What does the text below on UNICEF aid to Gaza say to these questions? Mark your answers (a), (b) and (c).
(a) Which district is named in the photo caption?
(b) On what date was the ceasefire announced?
(c) What does Tess Ingram fear could happen as people move?

*** TEXT ***

30 Jan 2025

UNICEF ramps up aid into Gaza following ceasefire

8:50 pm on 30 January 2025
A man walks past rubble and damaged buildings along a street in the Tuffah district east of Gaza City on 8 July, 2024 amid the ongoing conflict in the Palestinian territory between Israel and Hamas.

A man walks past rubble and damaged buildings along a street in the Tuffah district east of Gaza City on 8 July 2024. Photo: OMAR AL-QATTAA / AFP

As many displaced Palestinian children return home to a war-damaged Gaza following the ceasefire between Israel and Hamas, a UN agency is ramping up aid efforts to support them.

The ceasefire was announced on 15 January, with the agreement including hostage and prisoner swaps, access for aid, and the return of Palestinians to their neighbourhoods.

But for many, they are heading back to only rubble, with the conflict evident as they try to resume normal lives.

UNICEF is at the centre of efforts to aid Palestinian children in Gaza, especially those unaccompanied or separated from their families, which organisation communications manager Tess Ingram said it estimates to be around 19,000.

"Before the ceasefire, a lot of those children had been separated from their families," she told Checkpoint.

"We're hopeful now that with the ceasefire, many of those families can be reunited, but of course, our other fear is that as people move... that children become separated in that movement again."

*** EXCERPTED RECORDS ***

crystal, space group, system, experimental value, theory, remark, result
Li10Mg3Zn7N10, P-4m2, (102) surface, -, r²SCAN, may be polar, specific surface energy 1.2 J m-2
ordered InAs0.125P0.875, Pm, -, -, HSE06 with spin-orbit coupling, -, calculated bandgap energy 1.2 eV
Co1 Na1 Ni2 O6, C2/m, -, -, r2SCAN+U+rVV10, -, ρ 4.46 g/cm³; energy relative to competing phases 6 meV atom⁻¹
Hf3 Pd3 Sb4, I-43d, -, -, r²SCAN, -, B0 128 GPa
Cd5 Ga6 O14, Cmc21, -, -, HSE, -, calculated bandgap energy 2.8 eV
monoclinic LaS2, -, -, -, r2SCAN+rVV10, -, calculated bandgap energy 0.8 eV
ThHf7C8, Fm-3m, -, -, LDA, -, rigidity modulus 170 GPa; Young's modulus (Y) 413 GPa
B8 Hf5 Pb2, P-6m2, -, -, r²SCAN, -, heat of formation -0.8 eV atom⁻¹
Cu2ZnSiSe4, I-4, interstitial H, -, "r2SCAN, against HSE06's band edges", -, donor depth below Ec 1.03 eV; acceptor level above the VBM 0.89 eV; distance of the deepest charge transition level from the closer band edge 0.89 eV; H⁺ interstitial formation energy at the valence band edge 1.09 eV
B3 La1 O6(10-14) surface, R-3c, -, -, r2SCAN+rVV10, -, E_vac − E_VBM 7.4 eV
O4 Ti1 W1, P21/c, -, -, r²SCAN, -, cell volume per atom 11 Å³/atom
As2 O5, C2/c, -, -, HSE, -, calculated bandgap energy 3.9 eV
As1 Er1 Pd1, F-43m, -, -, HSE, 4f levels left out, calculated bandgap energy 0.5 eV
Ag2 Au1 In3 O6(31-1) surface, C2/m, -, -, r2SCAN+rVV10, -, E_vac − E_VBM 5.5 eV
Au18Al17AsS36, P-3m1, -, -, B3LYP, -, heat of formation -0.9 eV atom⁻¹
Al1 Zr3, I4/mmm, -, -, r²SCAN, -, net magnetization 0.0 μB per atom
Ni1 Te2, Pnnm, -, Ni1 Te2 (P-3m1): density = 7.72 g/cm³ (directly measured), r²SCAN, -, ρ 7.63 g/cm³; energy relative to competing phases 67 meV atom⁻¹; total DOS at the Fermi energy 0.57 per eV per atom
HgIn2(P2S6)2, P2, -, -, "the study of doping limits (r2SCAN+rVV10, against HSE06's band edges)", -, n-type doping limit below the CBM 0.53 eV
Mg2 O4 Pb1, P4122, -, -, r²SCAN, -, heat of formation -2.1 eV atom⁻¹
AlW2O6, P42/mnm, (210) surface, -, r²SCAN, -, specific surface energy 1.6 J m-2
Ba1 Ga3 Ni5, P-6m2, -, -, r²SCAN, -, net magnetization 0.0 μB per atom
Al7 Cu2 Fe1(102) surface, P4/mnc, NSP calculation, -, r²SCAN, -, specific surface energy 1.6 J m-2
GdFeO3-type BiRhO3, -, -, -, HSE, -, heat of formation -1.0 eV atom⁻¹
LuUO4, I41/amd, (111) surface, -, r²SCAN, -, specific surface energy 0.8 J m-2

CuIrS₂ (R-3m) | r2SCAN meta-GGA | shear elastic modulus 33.3 GPa | modulus of elasticity 91.8 GPa | Poisson's ratio 0.38 | theoretical density 7.22 g cm⁻³ | bulk modulus 118 GPa | universal anisotropy index A^U 4.1
NO₃Ti₄ (Pm-3m) | r2SCAN meta-GGA | shear elastic modulus 110 GPa | modulus of elasticity 285 GPa | Poisson's ratio 0.29 | theoretical density 5.44 g cm⁻³ | bulk modulus 230 GPa | universal anisotropy index A^U 2.1
Ti3Nb2Rh (Cmmm) | r2SCAN meta-GGA | shear elastic modulus 45.7 GPa | modulus of elasticity 125 GPa | Poisson's ratio 0.37 | theoretical density 7.32 g cm⁻³ | bulk modulus 157 GPa | universal anisotropy index A^U 0.28
Cu2MnSiS4 (Pmn21) | r2SCAN meta-GGA | shear elastic modulus 30.3 GPa | modulus of elasticity 80.9 GPa | Poisson's ratio 0.33 | theoretical density 3.82 g cm⁻³ | bulk modulus 81.0 GPa | universal anisotropy index A^U 0.20 [experimental value: density 3.8 g/cm³ (orthorhombic)]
We ran a mean-field microkinetic model on r2SCAN+rVV10//rev-vdW-DF2 (worse than guessing on published processes) on two-step thermal ALD of TiSi₂ (TiCl₄ → SiH₂Cl₂) on the Si-terminated (021) face of C49-TiSi₂ (axis convention a < c < b) (doses: 10 Pa for 2 s then 100 Pa for 10 s, with 5 s purges) (remark: this model missed its lab check; saturation is unsure, as dense layers rebuild the surface; no growth of TiSi2, with solid TiCl3 favoured; that may be false, as this functional puts deposition too far uphill) and found that its net Si growth per cycle at 100 °C is 0.00 atoms/nm², its net Ti growth per cycle at 100 °C is 0.00 atoms/nm², its net Si growth per cycle at 200 °C is 0.00 atoms/nm² and its net Ti growth per cycle at 200 °C is 0.00 atoms/nm².
When thermal ALD of TaSi₂ on Si-terminated TaSi₂(101̄2) using TaI₅ and then SiH₃N(CH₃)₂ (doses: 10 Pa for 2 s then 100 Pa for 10 s, with 5 s purges) is calculated with a mean-field microkinetic model on rev-vdW-DF2 (worse than guessing on published processes) (remark: this model missed its lab check; growth from the precursor alone may be false; some by-products' volatility is assumed; saturation is unsure, as dense layers rebuild the surface; no growth of TaSi2, with solid Si3N4 favoured; that may be false, as this functional puts deposition too far uphill), the net Si growth per cycle at 100 °C is 0.00 atoms/nm² and the net Ta growth per cycle at 100 °C is 0.00 atoms/nm².
We ran a mean-field microkinetic model on optB88-vdW//rev-vdW-DF2 (worse than guessing on published processes) on thermal ALD of WSi₂ on Si-terminated tetragonal WSi₂(112) using WCl₆ and then SiH₄ (doses: 10 Pa for 2 s then 100 Pa for 10 s, with 5 s purges) (remark: this model missed its lab check; some by-products' volatility is assumed; saturation is unsure, as dense layers rebuild the surface; no growth of WSi2; that may be false, as this functional puts deposition too far uphill) and found that its net Si growth per cycle at 200 °C is 0.00 atoms/nm² and its net W growth per cycle at 200 °C is 0.00 atoms/nm².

***

§ **THE COMPLETED TASK**
(a) The Tuffah district, east of Gaza City.
(b) On 15 January.
(c) That children could become separated from their families again.